Zambia and Congo are seeking funds to resurvey and demarcate their common border in a bid to improve security and end border disputes in the mineral-rich region, the Zambia-Congo joint permanent commission said Monday.
Resurveying the border will also help stamp out smuggling, illegal migration, poaching, money laundering and motor vehicle thefts, the commission said in a statement. Zambia and Congo share Africa’s Copperbelt, which is believed to contain around 10% of the world’s copper reserves and a third of global cobalt reserves.
A committee of experts, which has been studying the situation at the border since last year, recommended that the two governments source funding from cooperating development partners to implement the joint project immediately, the commission added.

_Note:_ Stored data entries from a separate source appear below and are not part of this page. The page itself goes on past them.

# Approximate values from a learned model for real and hypothetical materials

ML-r2SCAN+rVV10 run on Cs2GdScS4 [P-3m1, no. 164] finished: electron mass (in the ab plane) = 0.6 m_e
ML-r2SCAN+rVV10 run on Ca4SeS3 [P4/mmm, no. 123] finished: electron mass (in the ab plane) = 0.4 m_e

Approximate values from a learned model for real and hypothetical materials (not first-principles results):

## a-Ga₂O₃-Al₂O₃-GeO₂ (molar ratio 61.3:27.4:11.3)
ML-r²SCAN+rVV10 results
remark: a learned potential made the glass
Young's modulus of elasticity: 124 GPa

## a-SiO₂-HfO₂-Al₂O₃ (molar ratio 58.2:36:5.8)
ML-r²SCAN+rVV10 results
remark: a learned potential made the glass
Young's modulus of elasticity: 85 GPa

## a-Si₀.₅₅Ca₀.₄₅O₀.₅N₀.₇
ML-r²SCAN+rVV10 results
remark: a learned potential made the glass
Young's modulus of elasticity: 117 GPa

## a-HfO₂-Ta₂O₅-La₂O₃ (molar ratio 88.9:8.9:2.2)
ML-r²SCAN+rVV10 results
remark: a learned potential made the glass
Young's modulus of elasticity: 139 GPa

## amorphous Si36Co34La30 oxide
ML-r²SCAN+rVV10 results
remark: a learned potential made the glass
Young's modulus of elasticity: 75 GPa

## a-Al₂O₃-Ga₂O₃ (molar ratio 65:35)
ML-r²SCAN+rVV10 results
remark: a learned potential made the glass
Young's modulus of elasticity: 144 GPa

## amorphous Ga₄₇B₃₁Al₂₂ alloy
ML-r²SCAN results
remark: a learned potential made the glass; the modulus is about 15% above a fully relaxed glass's
Young's modulus of elasticity: 105 GPa

## amorphous Sc60Ge40 oxide
ML-r²SCAN+rVV10 results
remark: a learned potential made the glass
Young's modulus of elasticity: 109 GPa

## amorphous Al74Ti26 oxide
ML-r²SCAN+rVV10 results
remark: a learned potential made the glass
Young's modulus of elasticity: 153 GPa

## a-N₈₄B₁₆ (2.822 g/cm3)
ML-r²SCAN+rVV10 results
remark: a learned potential made the glass
Young's modulus of elasticity: 395 GPa

## amorphous Co₆₆Nb₂₄Fe₁₀ alloy
ML-r²SCAN results
remark: a learned potential made the glass; the modulus is about 15% above a fully relaxed glass's
Young's modulus of elasticity: 157 GPa

## a-ZnO-In₂O₃-MgO-HfO₂ (molar ratio 55:25:11.2:8.8)
ML-r²SCAN+rVV10 results
remark: a learned potential made the glass
Young's modulus of elasticity: 106 GPa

Properties predicted by machine learning for known or invented materials:

Calculations on glassy Si0.76Na0.17Ba0.07O1.675 with ML-r²SCAN+rVV10 (remark: a learned potential made the glass) yield an energy of formation from the elements of -2.93 eV/atom. Calculations on glassy Al0.72Hf0.1Te0.09La0.09O1.595 with ML-r²SCAN+rVV10 (remark: a learned potential made the glass) yield an energy of formation from the elements of -3.15 eV/atom.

At the ML-r2SCAN+rVV10 level, bilayer AlSiTe3 (remark: this method failed a lab check) shows a work of adhesion (W_ad) of 0.246 J m⁻². According to ML-r2SCAN+rVV10, bilayer Cr3Te4 (remark: this method failed a lab check) has a work of adhesion (W_ad) of 0.390 J m⁻².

Estimates, from a fitted model

ML-estimated band gap [eV]
GeIn2S: 0.81
SnH5CI1.84Br1.16N2: 1.83
LiZnP0.99S0.01: 2.11
Co0.03Sn0.97Se2: 1.13
Ge0.25Si0.75O2: 7.32
Br10Se7Te2W3 (P-1): 1.54
Cl3In: 5.10
KBaB4.85As0.15O9: 3.88
Al2As4O16Sr3: 4.97
MgZnSe2: 3.37
ORuSe: 1.18
BSb0.85As0.15: 1.47
GaSe0.23Te0.77: 1.53
CrGeSe2.55S0.45 (R-3): 1.00
BaPd0.25Pt1.75S3: 1.50
LaO8S2V: 2.91
In0.96Ga0.04CuS2: 1.52
In1.99Mo0.01O3: 3.12
Cs0.45Rb2.55Ag9P4S16: 2.65
Se0.77Te0.23: 1.41
Br4Cs2HfI2: 3.24
BaCdSe4Si: 3.03
CuBr1.95Cl0.05: 1.57
Al3LuSe6: 2.63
Estimates, from a fitted model

# ML-estimated volume per atom [Å³]; ML-estimated compression modulus [GPa]; ML-estimated melting point T_m [K]
YbAgI4O12: 15.4 40.9 844
H17P8CoB8Se: 12.3 16.4 535
Nb3RbO8: 15.2 80 1714
InNaRb2Br6: 33 17.1 839
BiPrO3: 16.0 87 1662
KAs2InO7: 14.7 55 1354
Rb2LaP2Co7: 17.8 67 1278
H12RhIn4S2Cl2Si2: 15.6 19.8 529
CuH5NO11Si3: 10.8 35.2 758
KH7O4: 9.1 20.5 453
NaGeHO3: 12.2 43.7 896
DyFe3Cl12: 26 17.1 628
AlNb: 16.8 152 2114
GaLiS2O6: 12.6 38.6 822
Sm2Se3O12: 14.6 60 1031
Eu2CN2F2: 15.5 63 1398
# Predictions of a model fitted to DFT for possibly hypothetical materials

According to ML-HSE, Ba14Al12SiGeO36 [R-3] has an estimated band gap of 5.20 eV.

Estimates from a network trained on simulations (not simulated directly)

Task: estimate the ML-r2SCAN+D3 result for amorphous As5Ge22Se47Si26 (remark: a learned potential made the glass).
Answer: estimated E_g (without band tails) 1.65 eV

TaNi2 (P6_222, hexagonal), Ni and Ta on each other's sites, charge: 0; ML-r2SCAN; energy to exchange two nearby atoms: 2.2 eV
ZnAl2GeN4 (I-42m, tetragonal), antimony replacing germanium; an ML model of the study of a defect (r2SCAN, against HSE06's band edges) (remark: further charges may be stable); defect's formation energy in mid-gap, under the growth that favours it: 2.5 eV
ordered In0.125Al0.875N (Cm, monoclinic); ML-r2SCAN; hole mass: 1.9 m_e
BaLaAuS3 (Cmcm, orthorhombic); ML-r2SCAN; electronic permittivity by r2SCAN: 6.3
Be7ZnSi7GeO24 (P2_1, monoclinic); ML-r2SCAN; electronic permittivity: 2.6
TlAl3As4 (Pmn21); ML-r2SCAN; electronic permittivity: 10
a-HfO2/W3Tl interface; ML-r2SCAN (remark: a learned potential made the glass; this method failed a lab check); effective work function: 4.0 eV
TlInS2 (P63/mmc); ML-r2SCAN; static permittivity: 34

Formula  Space group  System  Theory  Remark  Result
Ga$_{0.68}$Zr$_{0.21}$In$_{0.11}$O$_{1.25}$N$_{0.24}$ glass  -  -  ML-r²SCAN+rVV10  a learned potential made the glass  volumetric mass density 5.49 g/cc
Cs$_2$GeN  R3m, #160  -  ML-r2SCAN  -  estimated band gap E$_g$ 0.00 eV
Pb(001)/La-terminated La$_2$SiO$_5$(010) stack  -  -  ML-r²SCAN+rVV10  this method failed a lab check  ideal work of separation (W$_{sep}$) 0.45 J/m²
La$_8$Si$_3$SbTe$_4$  R$\bar{3}$m, #166  -  ML-r²SCAN+rVV10  -  shear modulus G 34.1 GPa
V(110) on In2O3(110) (bixbyite structure)  -  -  ML-r²SCAN+rVV10 with HSE06 band edges  -  Schottky barrier Φ$_n$ -0.62 eV
Sn$_3$InZn$_{12}$Sr$_2$Ba$_6$  I$\bar{4}$2d, #122  -  ML-r2SCAN  -  ΔH$_f$ -0.37 eV atom⁻¹
intermetallic Pt$_4$InSn  Amm2, #38  -  ML-r2SCAN  -  shear modulus G 48.9 GPa
SrSi2O5  P-1  (10-1) surface, from the bulk band edges  ML-r2SCAN  -  ionisation energy 6.44 eV
Ta$_2$V$_2$GeBa (110) surface  I$\bar{4}$2d, #122  -  ML-r2SCAN  -  specific surface energy 1.03 J/m²
MnNb2O6  Pbcn  -  ML-r²SCAN+U and HSE06  -  static relative permittivity 21.5
zinc zirconate  R$\bar{3}$c, #167  -  ML-r2SCAN  -  electronic contribution to the dielectric constant 4.61
La2RuSn4  Amm2  -  ML-r2SCAN  -  ω$_p$ 2.89 eV
Hf$_5$BiSi$_5$BO$_{24}$  Imm2, #44  -  ML-r2SCAN  -  electron effective mass 1.02 m_0
intermetallic Y$_2$RhCu$_2$  Cmcm, #63  -  ML-r2SCAN  -  ΔH$_f$ -0.44 eV atom⁻¹
orthorhombic PtSi(100)/orthorhombic Sr$_3$GeO(100) junction  -  -  ML-r²SCAN+rVV10  this method failed a lab check  separation work 2.05 J/m²
titanium tantalum telluride TiTa$_2$Te$_4$  C2/m, #12  (42$\bar{1}$)-oriented surface  ML-PBEsol  -  WF 4.39 eV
ML estimates for possibly hypothetical materials.

compound & space group & theory & free-carrier plasma frequency [eV] \\
\hline
ordered Mg$_{0.5}$Zn$_{0.5}$Ga & Pnma, no. 62 & ML-DFT (r2SCAN) & 5.21 \\
Ag$_{7}$Ga$_{9}$Al$_{17}$Y$_{2}$Ca$_{4}$ & R3, no. 146 & ML-DFT (r2SCAN) & 3.10 \\
La2ZrAl4Cu5Ni6 & Pmma & ML-DFT (r2SCAN) & 3.17 \\
Au$_{6}$PtNi$_{3}$Tc$_{4}$Co$_{2}$ & Cmcm, no. 63 & ML-DFT (r2SCAN) & 3.42 \\
Nb3AlC & Cmcm & ML-DFT (r2SCAN) & 3.31 \\
AuCoLa$_{2}$ & Amm2, no. 38 & ML-DFT (r2SCAN) & 2.78 \\
Pt$_{2}$CoSe$_{4}$ & Imma, no. 74 & ML-DFT (r2SCAN) & 2.86 \\
Bi$_{2}$Zr$_{5}$Sb & I222, no. 23 & ML-DFT (r2SCAN) & 2.25 \\
V$_{2}$Ti$_{4}$C$_{5}$ & C2/m, no. 12 & ML-DFT (r2SCAN) & 3.16 \\
BaRhSn & P21/c & ML-DFT (r2SCAN) & 1.94 \\
Pd$_{12}$Ti$_{3}$Ta & P4/mmm, no. 123 & ML-DFT (r2SCAN) & 2.42 \\
Y2MgAg5 & I4/mmm & ML-DFT (r2SCAN) & 4.49 \\
NiCu$_{3}$Zn$_{8}$Al$_{24}$ & P$\bar{3}$m1, no. 164 & ML-DFT (r2SCAN) & 5.32 \\
HfBSb & P4/nmm & ML-DFT (r2SCAN) & 5.15 \\
Mn$_{9}$Fe$_{3}$Si$_{16}$Pt$_{6}$W$_{4}$Au$_{2}$ & Imm2, no. 44 & ML-DFT (r2SCAN) & 1.68 \\
Gd2CoSn6 & Cmmm & ML-DFT (r2SCAN) & 3.61 \\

Approximate values from a learned model.

compound  space group  case  functional  ionization potential (IP) [eV]
Mg2OSe  Pmmn  (001) surface  ML-DFT-r2SCAN  5.5
Gd2C3Te  C2/m  (001) surface  ML-r2SCAN+rVV10  5.4
Al2ZrO5  Cmcm  (110) surface  ML-DFT-r2SCAN  6.9
IrBa3O6  P21/c  (112) surface  ML-DFT-r2SCAN  4.6
Ba2SeF2  P-3m1  (01-11) surface  ML-DFT-r2SCAN  4.4
TiPtAs2O8  Cmm2  (100) surface  ML-DFT-r2SCAN  6.7
NiCu2TeO6  Ibca  (121) surface  ML-r2SCAN+U  6.4
Pu2H4Se  R-3m  (11-20) surface  ML-DFT-r2SCAN  3.6
SnGa4Sb2Te  I-42m  (100) surface  ML-DFT-r2SCAN  4.7
SnMoO5  C2/c  (100) surface  ML-DFT-r2SCAN  7.9
FrLiCdPo2  I-4m2  (116) surface  ML-r2SCAN+rVV10  4.3
TaInO4  P-1  (011) surface  ML-DFT-r2SCAN  7.1
MoLaSbO6  Pnna  (010) surface  ML-DFT-r2SCAN  6.4
CuHgSiSbS2  C2221  (011) surface  ML-DFT-r2SCAN  5.1
HfMgN2  I41/amd  (103) surface  ML-r2SCAN+rVV10  4.3
ThSrO3  Pna21  (010) surface  ML-DFT-r2SCAN  4.7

Ca2TcGe2SbHO11 (No. 144) by ML-r2SCAN -> largest shear thickness coupling k2 1.0 %
In3Sb5O12 (No. 217) by ML-r2SCAN -> largest shear thickness coupling k2 2.0 %
Fe2PtSe9 (No. 4) by ML-r2SCAN+rVV10 and r2SCAN -> largest shear thickness coupling k2 0.6 %
CaZnO2 (P3121) by ML-r2SCAN -> largest shear thickness coupling k2 32.4 %
AgCoRhF6 (No. 149) by ML-r2SCAN+U and HSE06 -> largest shear thickness coupling k2 0.5 %
TiS2O8 (Pmn21) by ML-r2SCAN -> largest shear thickness coupling k2 0.7 %
LiSe3 (P1) by ML-r2SCAN+rVV10 and r2SCAN -> largest shear thickness coupling k2 8.0 %
SiS3 (No. 113) by ML-r2SCAN+rVV10 and r2SCAN -> largest shear thickness coupling k2 0.1 %
AgZnAlSe3 (No. 8) by ML-r2SCAN+rVV10 and r2SCAN -> largest shear thickness coupling k2 1.2 %
Fr2SiB4O9 (No. 5) by ML-r2SCAN and HSE06 -> largest shear thickness coupling k2 0.9 %
LaScO2Se (No. 1) by ML-r2SCAN -> largest shear thickness coupling k2 5.1 %
Li2La3Rh2Se3Cl3O16 (No. 156) by ML-r2SCAN and HSE06 -> largest shear thickness coupling k2 1.8 %
SrYTe3AsSe10 (R3m) by ML-r2SCAN+rVV10 and r2SCAN -> largest shear thickness coupling k2 8.5 %
Li2Ti2ZnOF10 (Pc) by ML-r2SCAN -> largest shear thickness coupling k2 2.9 %
BeCdGe2N4 (No. 82) by ML-r2SCAN -> largest shear thickness coupling k2 1.4 %
Zn3Be11S13 (P1) by ML-r2SCAN -> largest shear thickness coupling k2 0.5 %
Sc7AlAs8 (No. 216) by ML-r2SCAN+rVV10 and r2SCAN -> largest shear thickness coupling k2 0.3 %
MgAsS (No. 29) by ML-r2SCAN -> largest shear thickness coupling k2 1.1 %
AgY5S8 (No. 216) by ML-r2SCAN -> largest shear thickness coupling k2 0.2 %
BaAg2SnSeS3 (P1) by ML-r2SCAN -> largest shear thickness coupling k2 1.3 %
Rb2CdSiS4 (No. 121) by ML-r2SCAN -> largest shear thickness coupling k2 1.7 %
Ra4SbAsO (No. 107) by ML-r2SCAN+rVV10 and r2SCAN -> largest shear thickness coupling k2 0.7 %
AgSc5S8 (No. 216) by ML-r2SCAN -> largest shear thickness coupling k2 0.2 %
RaBe3O4 (P-62c) by ML-r2SCAN -> largest shear thickness coupling k2 0.1 %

Formula	Space group	Method	Estimated smallest same-k valence-to-conduction gap with SOC [eV]
Cs2 Ni1 Po2	Immm, no. 71	ML-r2SCAN+rVV10	1.0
Formula & Functional & Remark & n-type Schottky barrier [eV] \\
\hline
Ni2Si/GaN (10-10) interface & ML-r2SCAN with HSE06 band edges & this method failed a lab check & 0.95 \\
TiSi/SiGe (110) interface & ML-r2SCAN with HSE06 band edges & this method failed a lab check & 0.61 \\
BaSi6/Ga2AsSb (110) interface & ML-r2SCAN with HSE06 band edges & this method failed a lab check & 0.14 \\
Ca5Ge3/H-terminated diamond (110) interface & ML-r2SCAN with HSE06 band edges & this method failed a lab check & 4.00 \\
FeAl/c-BN (001) interface & ML-r2SCAN with HSE06 band edges & this method failed a lab check & 2.91 \\
Ag3Sn/GaN (000-1) interface & ML-r2SCAN with HSE06 band edges & this method failed a lab check & 1.96 \\
ZrZn/AlGaAs2 (001) interface & ML-r2SCAN with HSE06 band edges & this method failed a lab check & 0.76 \\
Pd2Ga/Ge (100) interface & ML-r2SCAN with HSE06 band edges & this method failed a lab check & 0.62 \\
LaPd5/4H-SiC (0001) interface & ML-r2SCAN with HSE06 band edges & this method failed a lab check & 1.44 \\
ZrCu5/Si (110) interface, with As segregated at the interface & ML-r2SCAN with HSE06 band edges & this method failed a lab check & 0.28 \\
MgEr/AlGaN2 (0001) interface & ML-r2SCAN with HSE06 band edges & this method failed a lab check; 4f levels left out & 1.01 \\
VIr/β-Ga2O3 (-201) interface & ML-r2SCAN with HSE06 band edges & this method failed a lab check & 0.03 \\
NiSb2/AlN (10-10) interface & ML-r2SCAN with HSE06 band edges & this method failed a lab check & 2.78 \\
TiNi2Ga/α-Ga2O3 (0001) interface & ML-r2SCAN with HSE06 band edges & this method failed a lab check & 0.27 \\
Ti/BAs (110) interface & ML-r2SCAN with HSE06 band edges & this method failed a lab check & 1.17 \\
MgB2/SiGe (100) interface & ML-r2SCAN with HSE06 band edges & this method failed a lab check & 0.56 \\
WGe2/3C-SiC (110) interface & ML-r2SCAN with HSE06 band edges & this method failed a lab check & 0.54 \\
Ta5As4/Si (100) interface & ML-r2SCAN with HSE06 band edges & this method failed a lab check & 0.51 \\
ReB2 on AlN(000-1) & ML-r2SCAN with HSE06 band edges & this method failed a lab check & 2.29 \\
Pt2Ge/β-Ga2O3 (001) interface & ML-r2SCAN with HSE06 band edges & this method failed a lab check & 1.12 \\
Lu5Si3/Si (111) interface, with Te segregated at the interface & ML-r2SCAN with HSE06 band edges & this method failed a lab check & 0.24 \\
Ga/3C-SiC (100) interface & ML-r2SCAN with HSE06 band edges & this method failed a lab check & 0.48 \\
TiRu/6H-SiC (0001) interface & ML-r2SCAN with HSE06 band edges & this method failed a lab check & 1.09 \\
AuCu3/InP (110) interface & ML-r2SCAN with HSE06 band edges & this method failed a lab check & 0.40 \\
Ta2AlC on 6H-SiC(000-1) & ML-r2SCAN with HSE06 band edges & this method failed a lab check & 0.14 \\
NiGa/AlGaN2 (000-1) interface & ML-r2SCAN with HSE06 band edges & this method failed a lab check & 1.77 \\
Ni2Si/InAs (110) interface & ML-r2SCAN with HSE06 band edges & this method failed a lab check & -0.52 \\
NbNi3/AlP (001) interface & ML-r2SCAN with HSE06 band edges & this method failed a lab check & 0.74 \\
LaSi/CdS (0001) interface & ML-r2SCAN with HSE06 band edges & this method failed a lab check & -0.46 \\
ScGe on ZnO(0001) & ML-r2SCAN with HSE06 band edges & this method failed a lab check & -0.54 \\
Cu2As/Cd2SeTe (110) interface & ML-r2SCAN with HSE06 band edges & this method failed a lab check & 0.05 \\
ScIn3/InGaAs2 (001) interface & ML-r2SCAN with HSE06 band edges & this method failed a lab check & -0.40 \\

formula; method; remark; Schottky barrier height for electrons [eV]
ScIr2 on InAs(110); ML-r2SCAN with HSE06 band edges; this method failed a lab check; -0.54
Sc3Si5 contact to 6H-SiC(0001); ML-r2SCAN with HSE06 band edges; this method failed a lab check; 0.92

A (201) slab of CaH4As2O8 (P-1) was studied in ML-r2SCAN meta-GGA, where its ionisation energy equals 7.57 eV.

Within ML-r²SCAN+rVV10, a (10-11) slab of SrLa2Th3ReH4O6 (P3m1) is found to have an ionisation energy of 2.92 eV.

Within ML-r2SCAN meta-GGA, a (311) slab of Sr3V2O8 (F-43m) is found to have an ionisation energy of 6.04 eV.

A (110) slab of Ba4GeAs4 (P-43n) was studied in ML-r²SCAN+rVV10, where its ionisation energy equals 2.87 eV.

A (11-1) slab of Ag2Te3O8 (P21/c) was studied in ML-r²SCAN+rVV10, where its ionisation energy equals 5.62 eV.

Within ML-r²SCAN+rVV10, the (110) surface of In2Si2O7 (C2/m) is found to have an ionisation energy of 7.66 eV.

Within ML-r2SCAN meta-GGA, a (110) slab of RbLuSe2 (I4/mcm) is found to have an ionisation energy of 3.91 eV.

Within ML-r²SCAN+D4, the (101) surface of SnF2 (P212121) is found to have an ionisation energy of 5.99 eV.

Within ML-r²SCAN+rVV10, a (110) slab of CaSnSb2 (I-42d) is found to have an ionisation energy of 4.52 eV.

Within ML-r²SCAN+rVV10, a (011) slab of SrF2 (Pnma) is found to have an ionisation energy of 8.06 eV.

A (110) slab of CuBe2YTe4 (I-42m) was studied in ML-r2SCAN meta-GGA, where its ionisation energy equals 5.08 eV.

Within ML-r²SCAN+rVV10, a (11-20) slab of DyAl2AsTe3 (P3m1) (remark: 4f levels left out) is found to have an ionisation energy of 5.15 eV.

Surrogate-model predictions for known or invented materials (not simulated directly).

[ML-r2SCAN with hybrid band edges] a-Sc0.9Hf0.1O0.94N0.4/4H-SiC stack (remark: a learned potential made the glass; this method failed a lab check): conduction band offset (barrier for electrons) = 0.0 eV
[ML-r2SCAN with hybrid band edges] amorphous Zr0.7Hf0.3O2 on 4H-SiC (remark: a learned potential made the glass; this method failed a lab check): conduction band offset (barrier for electrons) = 0.4 eV
[ML-r2SCAN with hybrid band edges] a-Y0.8Al0.2O1.5/Si3Ge stack (remark: a learned potential made the glass; this method failed a lab check): conduction band offset (barrier for electrons) = 2.0 eV
[ML-r2SCAN with hybrid band edges] a-Ca2La2O5/MoS2 monolayer stack (remark: a learned potential made the glass; this method failed a lab check): conduction band offset (barrier for electrons) = 3.5 eV
[ML-r2SCAN with hybrid band edges] a-Al0.6Sr0.4O1.3/WSe2 monolayer stack (remark: a learned potential made the glass; this method failed a lab check): conduction band offset (barrier for electrons) = 2.6 eV
[ML-r2SCAN with hybrid band edges] a-Ge0.6Ta0.4O2.2/InGaAs2 stack (remark: a learned potential made the glass; this method failed a lab check): conduction band offset (barrier for electrons) = 2.2 eV
[ML-r2SCAN with hybrid band edges] a-Al0.7Zr0.3ON0.43/Ge7Sn stack (remark: a learned potential made the glass; this method failed a lab check): conduction band offset (barrier for electrons) = 2.5 eV
[ML-r2SCAN with hybrid band edges] a-Sr0.6Si0.4O1.4/GaN stack (remark: a learned potential made the glass; this method failed a lab check): conduction band offset (barrier for electrons) = 2.3 eV
[ML-r2SCAN with hybrid band edges] a-Sm0.5Si0.5O0.39N0.91/4H-SiC stack (remark: a learned potential made the glass; this method failed a lab check; 4f levels left out): conduction band offset (barrier for electrons) = 0.5 eV
[ML-r2SCAN with hybrid band edges] a-Al0.6Sb0.4O1.38P0.35/WS2 monolayer stack (remark: a learned potential made the glass; this method failed a lab check): conduction band offset (barrier for electrons) = 1.2 eV
[ML-r2SCAN with hybrid band edges] a-Zr0.9Nd0.1O1.95/4H-SiC stack (remark: a learned potential made the glass; this method failed a lab check; 4f levels left out): conduction band offset (barrier for electrons) = 0.3 eV
[ML-r2SCAN with hybrid band edges] a-SiO0.8N0.8/Si stack (remark: a learned potential made the glass; this method failed a lab check): conduction band offset (barrier for electrons) = 2.3 eV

Estimates, from a fitted model

For each compound: ML-estimated band gap [eV]; ML-estimated modulus of compression [GPa]; ML-estimated Debye temperature Θ_D [K]
Ca0.9Cd0.1O = 5.71 120 584
Al3K3Ge7Se20 = 2.40 24 196
Fe2CF2 = 2.14 79 377
Sr0.08Ba0.92O (No. 225) = 4.21 75 287
Sr9Sb8Te21 = 0.71 35 181
AlCd2CuSe4 = 1.79 60 218
In4La2CaSe10 = 1.53 51 215
C3.92N0.08H2BS3 = 2.27 11 238
Ag0.9Na0.1VCl6 = 1.49 15 175
BeCu2GeTe4 = 0.86 57 253
Bi2Mg2La = 0.22 41 217
Cu2MnSiSe3.76S0.24 = 2.21 72 242
ZnCu2SnTe2.3O1.7 = 0.76 60 213
Sn3AgGaSe8 = 1.42 33 180
Fe5In6Te2Se12 = 1.12 39 192
Bi1.74Sb0.26CaO4Br = 2.52 61 267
# Machine-learning estimates for real and hypothetical materials (not first-principles results)

Calculations on C13H20BrTaO2 [P-1] with ML-r2SCAN + spin-orbit coupling yield a spin-orbit-induced spin splitting in the valence band of 0.0 meV.
Calculations on Cs2HgPdCl6 [I4/mmm] with ML-r2SCAN + spin-orbit coupling yield a spin-orbit-induced spin splitting in the valence band of 0.0 meV.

Surrogate-model predictions (not first-principles results).

Task: estimate the ML-r2SCAN+rVV10 result for NH4FeO2 (space group #12).
Answer: m_h* 3.6 m_e

Q: What does ML-r2SCAN+U give for VScO3 (space group P63cm)?
A: The m_h* is 8.2 m_e.

Q: What does ML-r2SCAN+rVV10 give for Zr4Mn2Al3AuSe16 (space group #121)?
A: The m_h* is 2.98 m_e.

Q: What does ML-r2SCAN meta-GGA give for Lu2Pd2O7 (space group Fd-3m)?
A: The m_h* is 2.20 m_e.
Compound  Symmetry  Case  Functional  Remark  Result
Au(001) on Li2O(110) (antifluorite structure)  -  -  ML-r2SCAN+rVV10 with HSE06 band edges  -  barrier height ΦBn 4.2 eV
Pnma Ru4Si3(001) on Pnnm In4Se3(010)  -  -  ML-r2SCAN+rVV10 with HSE06 band edges  this method failed a lab check  barrier height ΦBn 0.1 eV
RbNa2BO3  P42/mnm  at 300 K  ML-r2SCAN  -  isotopically pure lattice thermal conductivity 2.1 W/m·K
PbSn0.5Ti0.5O3/SrHfO3 heterostructure, (001) orientation, at the in-plane lattice constant of NaNbO3  -  -  an ML model of a dielectric-dependent hybrid + SOC  this method failed a lab check  ΔEv (PbSn0.5Ti0.5O3 relative to SrHfO3) 1.2 eV
La4NiPd3  Pmm2  (011) face  ML-r2SCAN  -  workfunction 2.7 eV
LiFeIr3Al  P3m1  (0001) surface  ML-r2SCAN  -  surface energy σ 2.5 J m-2
Ca2YW2O8(VO4)  I41/a  -  ML-r2SCAN  -  CBM effective mass 5 m₀
glassy Se-Te-Sb (34 at.% Te and 8 at.% Sb, balance Se)  -  -  ML-r2SCAN  a learned potential made the glass  static relative permittivity 24
HoMgB5O10  Ibam  -  ML-r2SCAN  -  bulk elastic modulus 150 GPa
HfO2  P21/c  niobium atom occupying a hafnium lattice site (Nb_Hf)  ML-r2SCAN with HSE06 band edges  further charges may be stable  ε(0/-) − Ev 4.3 eV
Sr3Tb8Mg4Au6  P4/mmm  -  ML-r2SCAN  -  bulk elastic modulus 48 GPa
Sr10CaMnO12  Cmc21  calculated at 300 K  ML-r2SCAN+rVV10  -  isotopically pure lattice thermal conductivity 4 W/m·K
Estimates, from a fitted model

Columns: ML-estimated direct gap [eV]; ML-estimated band gap [electron-volts]
NaCdBr3 4.5 4.10
NiGeWO6 3.4 3.07
Cu3Pd0.02N0.97S0.03 1.6 1.33
Hg2AuCl7 2.6 2.36
CsAgS4 2.6 2.19
BaCu2O3 (Immm) 1.8 1.13
Rb2PtO2 2.8 2.05
Sr2BiNbO6 3.3 2.88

Around 5,000 metric tons of mineral ores are smuggled across the Zambian border from Congo every day for treatment and export, according to trade officials. Years of insecurity and civil wars in Congo left the country’s mineral treatment infrastructure in shambles, leading to increased cases of mineral smuggling across the Zambian border.
Authorities in Congo’s Katanga province banned export of unprocessed mineral ores across the Zambian border in 2007 to curb mineral smuggling, a move that threatened to cause a diplomatic spat between the two countries.
Some copper mining companies have operations in both Zambia and Congo, including Toronto-listed First Quantum Minerals Ltd. and South Africa-based Metorex Ltd. Both of these companies ship minerals mined in Congo across the border for treatment at plants in Zambia.
Copper output in Zambia and Congo is expected to hit 1.5 million tons by 2012 due to a surge in mining investments, propelled by increasing global copper demand, according to analysts.